Second most powerful transformation**
To boot, the 90s references deliver on so much more than pop-culture winks for us flannel-wearing, ripped-jean nostalgia junkies. Just look at the damn soundtrack. Save for an excellently staged "Come As You Are" moment in Danvers embracing her independence in what appears to be a literal Nirvana), nearly every 90s alternative track in the film is led by a female singer. Sure that may not add to the story, but hearing the music of Garbage, Heart and TLC only boosts the strong and effectively feminine persona of what feels like what could have been a macho Marvel movie. One may not realize they needed a scene where Brie Larson is hurling a Space Invaders pinball machine at a group of aliens, staged to No Doubt's "Just A Girl" in their life, but it's promised to be one of the most genuinely uplifting moments ever in a comic book movie, fitting snug right into the lifestyle of Peter Quill doing disco moves to Redbone's "Come And Get Your Love."
FINALLY: The little things
(Or big depending on how you view it)
In a post Infinity War world, with all the dramatics of Thanos, 60+ characters from nearly 20 movies, and so much plot-heavy action that can't be appreciated unless one has watched those nearly 20 movies, it's nice to see a picture slow things down and take the time to develop the seemingly insignificant pieces which make up a standalone and much more significant picture. Much like Black Panther, Captain Marvel stands very much so on its own two feet without the tie-ins to any of the Infinity-nonsense, and YET it acts very much so as a prequel to The Avengers, if not a basis for SHIELD (Hello again, Clark Gregg!), while serving enough Tesseract-Easter-Eggs to keep fans giddy.
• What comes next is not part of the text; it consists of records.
# ML estimates for possibly hypothetical materials (not calculations)

ML-DFT (r2SCAN) predicts that the (100) face of Na3PO4 [I-43m] (from the bulk band edges) has an ionization potential of 5.3 eV.
ML-DFT (r2SCAN) predicts that largely disordered HfPt on amorphous HfO2 (remark: a learned potential made the glass) has an unrelaxed interfacial separation energy per unit area of 4.1 J/m2.
ML-r2SCAN+rVV10 gives Ge24Se28Si26Te22 glass (remark: a learned potential made the glass) a formation energy E_f of -0.1 eV atom⁻¹.
ML-DFT (r2SCAN) gives Ag2ZrF6 [C2/c] a conduction-band effective mass of 0.6 m₀.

# Predictions of a model fitted to DFT for materials that may not exist

At the ML-r2SCAN and r2SCAN+rVV10 level, Ga4 Sb2 Se1 Sn1 (space group I-42m, #121) shows an ε(0) of 17.9.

ML-HSE06 + SOC predicts that the Al0.1875In0.8125P/Ga0.8125In0.1875As heterojunction grown on InP(001) (remark: this method failed a lab check) has a conduction band offset ΔEc (positive if lower in In0.8125Al0.1875P) of -0.47 eV.
ML-HSE06 + SOC gives Ge0.9375Sn0.0625/Si0.46875Ge0.53125 on In0.325Ga0.675As(110) (remark: this method failed a lab check) a conduction band offset ΔEc (positive if lower in Ge0.9375Sn0.0625) of 0.05 eV.
ML-HSE06 + SOC gives the Ga0.625In0.375As/Ga0.875Al0.125As heterojunction grown on Al0.4375Ga0.5625As(001) (remark: this method failed a lab check) a conduction band offset ΔEc (positive if lower in In0.375Ga0.625As) of 0.41 eV.
ML-HSE06 + SOC gives the MgTe0.6875S0.3125/Al0.8125In0.1875As heterojunction grown on InP(001) (remark: this method failed a lab check) a conduction band offset ΔEc (positive if lower in MgS0.3125Te0.6875) of -0.36 eV.
ML-HSE06 + SOC predicts that AlAs/In0.8125Ga0.1875As on InAs0.625P0.375(001) (remark: this method failed a lab check) has a conduction band offset ΔEc (positive if lower in AlAs) of -0.78 eV.
ML-HSE06 + SOC predicts that the In0.3125Al0.6875As0.125P0.875/In0.0625Al0.9375P0.5625Sb0.4375 heterojunction grown on GaAs(110) (remark: this method failed a lab check) has a conduction band offset ΔEc (positive if lower in In0.3125Al0.6875As0.125P0.875) of -0.18 eV.
ML-HSE06 + SOC predicts that the Ga0.9375In0.0625Sb/Ga0.125In0.875As heterojunction grown on InAs(110) (remark: this method failed a lab check) has a conduction band offset ΔEc (positive if lower in In0.0625Ga0.9375Sb) of -0.94 eV.
ML-HSE06 + SOC predicts that the Al0.4375In0.5625As/In0.25Al0.75As0.6875Sb0.3125 heterojunction grown on GaAs(001) (remark: this method failed a lab check) has a conduction band offset ΔEc (positive if lower in In0.5625Al0.4375As) of 0.12 eV.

Save for the astronomical chemistry between Larson and Jackson, the film focuses so much on its characters that it can be appreciated as its own thing (though personally, I wouldn't mind an entire buddy-cop movie featuring just Carol and Fury). The film is a welcoming reminder that Sam Jackson is such a charming actor as this is easily the most fleshed out, and best version of Nick Fury to date. Jackson genuinely sells the man before the battles, getting down to the nitty-gritty, even down to the way Fury loses an eye which, in the grand scheme of things, is MUCH more comical that it involves the scratching of a cuddly, orange cat than the likes of the dramatic war being fought.
SPEAKING of a one cuddly orange cat, the fact that Goose was secretly the piranha-plant from Jumanji was SUCH a genuinely comical payoff to all the aliens being afraid of him as a deadly Flurkin. Props to Boden taking a running joke and actually delivering on the punch line.
There's not much else to say, folks. Fans are already getting their panties in a bunch in response to the film's critical praise (or God forbid feminine nature), but this is a worthwhile occasion for cinema. If Wonder Woman opened the door for dominant women in comic book movies, Captain Marvel is kicking the doors down. This is more than just an important film for women (though it is exactly that). It's driving home the proper messages in a way that's not corny, cheap or beating the audience over the head with tropes. It's also a welcoming spotlight for Brie Larson, another reason to give Anna Boden work, and just a damn-fine film. Is Captain Marvel a worthy enough character to go toe-to-toe with Thanos? It doesn't matter, Marvel stepped up their game and made a dope-ass independent picture for women, comic book fans and moviegoers everywhere.